## Your goal
Report back each line of the data that contains the word "visible".
# # # #
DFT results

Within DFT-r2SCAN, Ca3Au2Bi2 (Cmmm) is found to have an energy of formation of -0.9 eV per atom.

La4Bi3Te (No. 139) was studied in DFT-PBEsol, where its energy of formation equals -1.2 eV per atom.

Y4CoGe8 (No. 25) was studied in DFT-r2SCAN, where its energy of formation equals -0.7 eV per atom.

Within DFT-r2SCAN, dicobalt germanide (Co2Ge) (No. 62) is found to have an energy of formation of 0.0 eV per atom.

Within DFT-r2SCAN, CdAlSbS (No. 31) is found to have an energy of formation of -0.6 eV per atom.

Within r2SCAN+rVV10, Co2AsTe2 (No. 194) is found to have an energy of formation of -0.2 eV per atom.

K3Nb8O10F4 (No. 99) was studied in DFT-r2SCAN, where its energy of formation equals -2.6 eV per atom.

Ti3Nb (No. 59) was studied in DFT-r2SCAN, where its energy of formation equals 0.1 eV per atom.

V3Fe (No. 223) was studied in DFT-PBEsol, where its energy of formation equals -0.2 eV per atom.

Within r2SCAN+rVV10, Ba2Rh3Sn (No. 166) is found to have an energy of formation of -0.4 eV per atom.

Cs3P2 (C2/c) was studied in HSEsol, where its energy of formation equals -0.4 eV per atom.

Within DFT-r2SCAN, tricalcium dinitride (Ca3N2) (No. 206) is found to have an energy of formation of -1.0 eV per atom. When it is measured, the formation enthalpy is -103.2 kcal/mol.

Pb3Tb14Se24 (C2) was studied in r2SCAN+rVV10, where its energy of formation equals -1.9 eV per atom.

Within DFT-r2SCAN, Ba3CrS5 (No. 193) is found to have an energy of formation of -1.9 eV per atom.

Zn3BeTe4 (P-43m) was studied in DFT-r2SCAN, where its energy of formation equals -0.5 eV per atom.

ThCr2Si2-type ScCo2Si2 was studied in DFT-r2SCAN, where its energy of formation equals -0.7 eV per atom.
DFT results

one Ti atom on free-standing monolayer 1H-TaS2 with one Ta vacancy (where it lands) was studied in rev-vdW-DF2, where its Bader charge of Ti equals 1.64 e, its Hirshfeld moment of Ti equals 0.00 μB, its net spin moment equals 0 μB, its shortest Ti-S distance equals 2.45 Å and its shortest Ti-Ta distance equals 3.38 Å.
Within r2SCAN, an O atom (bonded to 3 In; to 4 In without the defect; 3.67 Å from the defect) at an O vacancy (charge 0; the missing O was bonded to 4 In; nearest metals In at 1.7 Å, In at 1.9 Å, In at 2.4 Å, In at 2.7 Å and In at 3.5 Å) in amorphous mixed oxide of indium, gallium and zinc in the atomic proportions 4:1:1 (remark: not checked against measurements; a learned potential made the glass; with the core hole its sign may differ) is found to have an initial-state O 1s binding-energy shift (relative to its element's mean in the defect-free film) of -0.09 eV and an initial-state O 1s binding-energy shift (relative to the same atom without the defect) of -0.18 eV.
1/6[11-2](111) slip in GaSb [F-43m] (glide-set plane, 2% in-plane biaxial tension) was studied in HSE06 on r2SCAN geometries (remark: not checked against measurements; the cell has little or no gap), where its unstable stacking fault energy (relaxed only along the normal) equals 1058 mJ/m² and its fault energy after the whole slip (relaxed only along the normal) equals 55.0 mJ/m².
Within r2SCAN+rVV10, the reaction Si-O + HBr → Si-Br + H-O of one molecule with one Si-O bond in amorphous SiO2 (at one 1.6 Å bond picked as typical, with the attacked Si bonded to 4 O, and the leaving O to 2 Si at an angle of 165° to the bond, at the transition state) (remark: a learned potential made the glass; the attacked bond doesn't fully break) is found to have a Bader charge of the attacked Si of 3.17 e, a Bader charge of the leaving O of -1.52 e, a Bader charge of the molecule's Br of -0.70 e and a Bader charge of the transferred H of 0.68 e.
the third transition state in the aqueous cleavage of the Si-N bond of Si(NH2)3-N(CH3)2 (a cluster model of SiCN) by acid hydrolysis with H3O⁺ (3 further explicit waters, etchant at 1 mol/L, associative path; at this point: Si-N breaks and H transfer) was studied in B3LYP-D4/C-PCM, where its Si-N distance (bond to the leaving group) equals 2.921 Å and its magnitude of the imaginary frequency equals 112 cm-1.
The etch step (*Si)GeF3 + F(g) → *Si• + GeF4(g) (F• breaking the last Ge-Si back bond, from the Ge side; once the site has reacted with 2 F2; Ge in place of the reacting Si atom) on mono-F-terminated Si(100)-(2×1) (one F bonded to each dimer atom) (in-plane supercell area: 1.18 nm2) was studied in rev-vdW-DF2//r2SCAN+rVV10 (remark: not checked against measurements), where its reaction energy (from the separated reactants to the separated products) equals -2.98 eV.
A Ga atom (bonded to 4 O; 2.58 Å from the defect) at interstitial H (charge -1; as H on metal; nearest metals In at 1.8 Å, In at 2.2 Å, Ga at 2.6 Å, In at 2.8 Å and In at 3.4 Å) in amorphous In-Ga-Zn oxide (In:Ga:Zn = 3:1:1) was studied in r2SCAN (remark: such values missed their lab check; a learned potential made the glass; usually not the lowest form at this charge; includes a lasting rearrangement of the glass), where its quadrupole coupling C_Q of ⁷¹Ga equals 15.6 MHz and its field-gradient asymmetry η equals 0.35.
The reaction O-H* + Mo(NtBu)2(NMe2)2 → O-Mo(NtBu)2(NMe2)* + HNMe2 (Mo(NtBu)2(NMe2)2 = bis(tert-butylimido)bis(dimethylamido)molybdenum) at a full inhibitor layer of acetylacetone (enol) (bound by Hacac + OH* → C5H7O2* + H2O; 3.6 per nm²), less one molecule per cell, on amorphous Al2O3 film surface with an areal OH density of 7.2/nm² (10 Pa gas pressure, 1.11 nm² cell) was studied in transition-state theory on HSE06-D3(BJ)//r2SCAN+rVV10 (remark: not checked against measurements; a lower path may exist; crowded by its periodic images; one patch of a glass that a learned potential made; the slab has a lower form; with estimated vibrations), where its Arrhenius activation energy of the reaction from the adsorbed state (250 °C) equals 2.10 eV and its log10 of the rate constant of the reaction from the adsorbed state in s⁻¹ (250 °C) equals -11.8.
# # # #
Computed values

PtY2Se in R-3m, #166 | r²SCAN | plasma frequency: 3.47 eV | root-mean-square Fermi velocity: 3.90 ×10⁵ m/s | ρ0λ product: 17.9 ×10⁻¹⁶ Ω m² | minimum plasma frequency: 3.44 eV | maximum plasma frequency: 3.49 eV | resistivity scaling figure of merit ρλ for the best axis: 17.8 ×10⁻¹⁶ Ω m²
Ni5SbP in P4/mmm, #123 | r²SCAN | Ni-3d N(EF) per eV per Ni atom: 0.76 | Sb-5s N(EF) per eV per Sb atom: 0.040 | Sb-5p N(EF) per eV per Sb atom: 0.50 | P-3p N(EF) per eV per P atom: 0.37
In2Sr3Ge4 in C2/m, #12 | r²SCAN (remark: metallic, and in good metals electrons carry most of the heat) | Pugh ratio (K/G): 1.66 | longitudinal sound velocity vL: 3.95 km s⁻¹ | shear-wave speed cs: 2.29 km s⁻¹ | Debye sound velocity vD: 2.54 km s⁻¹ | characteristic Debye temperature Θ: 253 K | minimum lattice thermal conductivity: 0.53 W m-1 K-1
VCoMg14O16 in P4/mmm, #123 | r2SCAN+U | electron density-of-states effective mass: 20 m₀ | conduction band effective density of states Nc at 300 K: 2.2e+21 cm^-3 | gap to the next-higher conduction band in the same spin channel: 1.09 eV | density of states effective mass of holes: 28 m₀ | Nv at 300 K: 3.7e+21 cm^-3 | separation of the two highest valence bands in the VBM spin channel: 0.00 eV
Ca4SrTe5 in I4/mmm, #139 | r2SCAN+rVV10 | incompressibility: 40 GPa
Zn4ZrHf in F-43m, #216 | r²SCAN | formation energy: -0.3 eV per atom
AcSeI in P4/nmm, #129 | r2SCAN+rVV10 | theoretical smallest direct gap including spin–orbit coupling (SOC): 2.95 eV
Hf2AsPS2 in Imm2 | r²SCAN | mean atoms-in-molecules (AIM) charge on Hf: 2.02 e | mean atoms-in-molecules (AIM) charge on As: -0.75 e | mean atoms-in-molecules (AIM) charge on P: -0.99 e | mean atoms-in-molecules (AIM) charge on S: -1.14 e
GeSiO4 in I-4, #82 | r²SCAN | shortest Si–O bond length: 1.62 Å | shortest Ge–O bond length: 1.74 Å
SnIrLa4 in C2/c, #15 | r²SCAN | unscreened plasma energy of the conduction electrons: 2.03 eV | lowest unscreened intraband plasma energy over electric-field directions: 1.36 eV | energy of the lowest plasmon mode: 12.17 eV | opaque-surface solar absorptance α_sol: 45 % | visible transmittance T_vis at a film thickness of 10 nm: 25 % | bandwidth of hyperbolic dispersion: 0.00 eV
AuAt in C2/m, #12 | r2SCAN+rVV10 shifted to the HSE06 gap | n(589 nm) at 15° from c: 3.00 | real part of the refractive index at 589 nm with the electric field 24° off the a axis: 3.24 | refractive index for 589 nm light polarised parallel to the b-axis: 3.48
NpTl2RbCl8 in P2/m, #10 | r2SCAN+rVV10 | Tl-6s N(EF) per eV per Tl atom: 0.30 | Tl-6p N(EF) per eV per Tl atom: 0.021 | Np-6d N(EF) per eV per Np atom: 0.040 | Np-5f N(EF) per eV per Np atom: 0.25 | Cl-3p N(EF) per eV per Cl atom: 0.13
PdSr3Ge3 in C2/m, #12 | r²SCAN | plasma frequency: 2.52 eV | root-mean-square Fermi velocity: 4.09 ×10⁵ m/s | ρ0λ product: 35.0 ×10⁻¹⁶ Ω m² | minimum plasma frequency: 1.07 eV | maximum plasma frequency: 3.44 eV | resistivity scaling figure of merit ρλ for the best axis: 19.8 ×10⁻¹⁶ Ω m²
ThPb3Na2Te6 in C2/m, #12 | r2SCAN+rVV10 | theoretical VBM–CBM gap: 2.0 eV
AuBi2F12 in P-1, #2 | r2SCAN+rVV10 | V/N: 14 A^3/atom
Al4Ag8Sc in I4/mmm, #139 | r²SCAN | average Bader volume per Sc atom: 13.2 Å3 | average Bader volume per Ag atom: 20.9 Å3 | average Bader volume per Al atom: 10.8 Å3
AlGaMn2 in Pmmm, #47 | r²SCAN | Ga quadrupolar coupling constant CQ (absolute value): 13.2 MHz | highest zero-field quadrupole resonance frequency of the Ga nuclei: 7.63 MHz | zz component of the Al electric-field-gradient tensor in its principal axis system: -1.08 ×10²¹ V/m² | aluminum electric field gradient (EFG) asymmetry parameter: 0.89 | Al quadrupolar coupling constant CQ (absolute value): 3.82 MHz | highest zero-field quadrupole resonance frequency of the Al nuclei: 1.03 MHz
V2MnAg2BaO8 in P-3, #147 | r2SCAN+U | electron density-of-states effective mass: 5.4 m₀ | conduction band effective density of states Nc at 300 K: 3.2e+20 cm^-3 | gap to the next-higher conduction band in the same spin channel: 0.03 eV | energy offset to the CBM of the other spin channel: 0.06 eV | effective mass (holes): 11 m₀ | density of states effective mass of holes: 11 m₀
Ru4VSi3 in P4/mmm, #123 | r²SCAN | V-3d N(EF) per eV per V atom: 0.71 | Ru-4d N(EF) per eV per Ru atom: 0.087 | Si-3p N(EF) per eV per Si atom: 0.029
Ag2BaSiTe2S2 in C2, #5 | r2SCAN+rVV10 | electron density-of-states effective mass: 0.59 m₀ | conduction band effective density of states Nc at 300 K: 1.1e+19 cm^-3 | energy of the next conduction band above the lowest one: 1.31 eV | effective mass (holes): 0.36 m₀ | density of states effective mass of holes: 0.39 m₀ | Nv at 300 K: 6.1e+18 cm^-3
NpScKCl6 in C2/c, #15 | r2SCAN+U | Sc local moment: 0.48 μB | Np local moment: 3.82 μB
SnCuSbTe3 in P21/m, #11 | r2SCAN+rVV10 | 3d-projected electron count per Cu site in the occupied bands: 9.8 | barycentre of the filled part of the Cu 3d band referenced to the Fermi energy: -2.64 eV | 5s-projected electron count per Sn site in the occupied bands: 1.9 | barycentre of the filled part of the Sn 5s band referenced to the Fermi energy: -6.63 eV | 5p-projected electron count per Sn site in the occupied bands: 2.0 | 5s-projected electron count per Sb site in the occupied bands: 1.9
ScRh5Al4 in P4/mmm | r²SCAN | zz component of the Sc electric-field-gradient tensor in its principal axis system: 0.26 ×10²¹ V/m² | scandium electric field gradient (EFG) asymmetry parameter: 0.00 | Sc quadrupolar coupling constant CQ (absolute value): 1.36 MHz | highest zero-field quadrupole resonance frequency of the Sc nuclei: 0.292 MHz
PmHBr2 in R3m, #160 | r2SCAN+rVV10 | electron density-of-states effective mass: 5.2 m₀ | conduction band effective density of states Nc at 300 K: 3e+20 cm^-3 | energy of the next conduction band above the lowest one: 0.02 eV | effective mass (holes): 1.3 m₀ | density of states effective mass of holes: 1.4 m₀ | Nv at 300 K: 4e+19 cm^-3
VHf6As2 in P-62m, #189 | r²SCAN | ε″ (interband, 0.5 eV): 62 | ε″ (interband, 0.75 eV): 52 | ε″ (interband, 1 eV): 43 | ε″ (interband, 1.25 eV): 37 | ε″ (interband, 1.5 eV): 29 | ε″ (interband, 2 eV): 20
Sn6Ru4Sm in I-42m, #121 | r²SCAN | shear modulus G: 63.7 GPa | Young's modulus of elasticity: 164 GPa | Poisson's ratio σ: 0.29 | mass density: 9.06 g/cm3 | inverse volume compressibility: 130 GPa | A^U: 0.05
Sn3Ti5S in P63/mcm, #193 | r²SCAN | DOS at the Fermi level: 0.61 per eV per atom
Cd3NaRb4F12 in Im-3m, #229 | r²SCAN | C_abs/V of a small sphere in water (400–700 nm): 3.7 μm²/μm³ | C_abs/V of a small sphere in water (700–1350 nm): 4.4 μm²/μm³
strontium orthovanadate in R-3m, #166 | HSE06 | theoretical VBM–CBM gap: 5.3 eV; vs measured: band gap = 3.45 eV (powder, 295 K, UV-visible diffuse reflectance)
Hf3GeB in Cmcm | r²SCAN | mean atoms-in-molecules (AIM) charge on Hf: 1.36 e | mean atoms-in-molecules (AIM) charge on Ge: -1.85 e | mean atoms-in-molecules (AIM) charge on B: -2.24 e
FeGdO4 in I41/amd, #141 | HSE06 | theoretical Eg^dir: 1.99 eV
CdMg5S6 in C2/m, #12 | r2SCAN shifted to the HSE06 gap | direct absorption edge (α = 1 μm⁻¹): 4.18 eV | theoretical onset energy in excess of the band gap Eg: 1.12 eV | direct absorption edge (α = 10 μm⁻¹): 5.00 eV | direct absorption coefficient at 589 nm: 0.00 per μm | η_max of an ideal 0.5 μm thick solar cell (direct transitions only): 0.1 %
# # # #
## Response
SnIrLa4 in C2/c, #15 | r²SCAN | unscreened plasma energy of the conduction electrons: 2.03 eV | lowest unscreened intraband plasma energy over electric-field directions: 1.36 eV | energy of the lowest plasmon mode: 12.17 eV | opaque-surface solar absorptance α_sol: 45 % | visible transmittance T_vis at a film thickness of 10 nm: 25 % | bandwidth of hyperbolic dispersion: 0.00 eV
strontium orthovanadate in R-3m, #166 | HSE06 | theoretical VBM–CBM gap: 5.3 eV; vs measured: band gap = 3.45 eV (powder, 295 K, UV-visible diffuse reflectance)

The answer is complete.